A draft report based on work by 2,500 scientists and due for release on February 2 in Paris, draws on research showing greenhouse gases at their highest levels for 650,000 years, fuelling a warming likely to bring more droughts, floods and rising seas.
The report by the Intergovernmental Panel on Climate Change (IPCC) may have some good news, however, by toning down chances of the biggest temperature and sea level rises projected in the IPCC's previous 2001 study, the sources said. But it will also revise up its lowest projections.
"The main good news is that we have a clearer idea of what we are up against," one source said.
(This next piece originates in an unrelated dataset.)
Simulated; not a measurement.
{"formula": "NiSbBO5", "space_group": "C2/c", "property": "electric field gradients and quadrupole couplings", "method": {"name": "r²SCAN+U (U = 2.4 eV on Ni)", "program": "our DFT code", "known_error": "In our tests on 74 crystals, none a known magnet or with a U, 83 quadrupole couplings lay typically 10% from the measured ones, but small ones can be far off, and in four salts with nearly degenerate d orbitals Fe's Mössbauer splittings were mostly 1.6 to 3 times too large."}, "notes": ["The gradients are for atoms at rest. Vzz is the tensor's principal value of largest size. A coupling is the size of eQVzz/h, for the isotope's tabulated quadrupole moment Q (Stone, IAEA, INDC(NDS)-0833, 2021). A site's number counts its element's sites in the structure's order.", "Spin–orbit coupling is left out, which can move the gradients at and beside Sb. In our tests it moved some heavy elements' by next to nothing, and Bi's in Bi₂Se₃ by over half.", "The gradient at Ni is less sure than the known error says. In our repeats of gradients over 0.3 × 10²¹ V/m² that passed our other checks, our DFT code's and VASP's sizes differed by over a quarter at 17 of 48 sites of Ni and 12 of 44 of Ir, against 4% of all others.", "The gradients are those of the magnetic state, whose order, uneven filling of the orbitals or slight distortion can give a site a gradient or an asymmetry that the structure's symmetry forbids. Where it makes a site's atoms differ, the largest is given. An NQR line leaves out the hyperfine field of that order, which would split it.", "The remaining notes are on the crystal's structure and ground state.", "In our tests on oxides of divalent Mn or Ni, the gap in r²SCAN with a U was mostly too narrow, by up to 1.8 eV.", "r²SCAN+U can choose the wrong magnetic order, or give one to a crystal that really has none."], "caution": "Some of these results are doubtful; see the notes after them.", "structure": {"cell": {"a": 6.263, "b": 7.943, "c": 7.098, "beta": 115.38}, "sites": [["Ni", "4e", 0, 0.3529, 0.25], ["Sb", "4a", 0, 0, 0], ["B", "4e", 0, 0.6845, 0.25], ["O", "4e", 0, 0.1056, 0.25], ["O", "8f", 0.1238, 0.2095, 0.6563], ["O", "8f", 0.1633, 0.4361, 0.9086]], "relaxed_in": "r²SCAN+U (U = 2.4 eV on Ni)", "starting_structure": "a calculated one from the Alexandria database"}, "values": {"sites": {"Ni": {"Vzz_1e21_V_per_m2": 3.88, "asymmetry": 0.35, "isotope": "61Ni", "quadrupole_coupling_size_MHz": 15.2, "highest_NQR_line_MHz": 7.75}, "Sb": {"Vzz_1e21_V_per_m2": 5.51, "asymmetry": 0.99, "isotope": "121Sb", "quadrupole_coupling_size_MHz": 72.4, "highest_NQR_line_MHz": 19.2}, "B": {"Vzz_1e21_V_per_m2": 0.21, "asymmetry": 0.34, "isotope": "11B", "quadrupole_coupling_size_MHz": 0.206, "highest_NQR_line_MHz": 0.105}, "O1": {"Vzz_1e21_V_per_m2": -11.8, "asymmetry": 0.81, "isotope": "17O", "quadrupole_coupling_size_MHz": 7.31, "highest_NQR_line_MHz": 1.99}, "O2": {"Vzz_1e21_V_per_m2": 9.65, "asymmetry": 0.9, "isotope": "17O", "quadrupole_coupling_size_MHz": 5.97, "highest_NQR_line_MHz": 1.6}, "O3": {"Vzz_1e21_V_per_m2": 9.31, "asymmetry": 0.81, "isotope": "17O", "quadrupole_coupling_size_MHz": 5.76, "highest_NQR_line_MHz": 1.57}}}, "ground_state": {"method": "r²SCAN+U", "program": "our DFT code", "energy_above_hull_meV_per_atom": 137, "magnetic_order": "antiferromagnetic"}, "notes_on_the_results": {"notes": ["By Löwdin's projections, Sb's p orbital along the axis of Vzz holds 0.57 electrons, and the two across it 0.59 each on average. These counts move charge from anions to cations, so they compare only between sites with like neighbours, and to about 0.03 electron. In our tests an imbalance of under 0.2 electron followed the gradient poorly.", "Where the asymmetry is near 1, Vzz's sign and axis say little.", "The remaining notes are on the crystal's structure and ground state.", "The electrons with a U may settle in several states, and this is the lowest that a search found in this cell."]}, "run_times": {"this_property": ["Our DFT code, r²SCAN+U single point with electric field gradients (16 atoms, 294 k-points, spin-polarised): 55 s on 16 vCPUs (AMD EPYC).", "Our DFT code, r²SCAN+U single point (16 atoms, 294 k-points, spin-polarised): 45 s on 16 vCPUs (AMD EPYC).", "Together these used 27 vCPU-minutes."]}}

The report will set the tone for work in extending the UN's Kyoto Protocol, the main international plan for curbing global warming, beyond 2012.
The IPCC will say it is at least 90% sure that human activities, led by burning fossil fuels, are to blame for a warming over the past 50 years.
The draft conclusion that the link is "very likely" would mark a strengthening from "likely" in the 2001 report -- a probability of 66-90 %.
Quite often much of the debate is 'what level of certainty do we have around some of these phrases?'," said Robert Watson, World Bank chief scientist who chaired the previous 2001 report.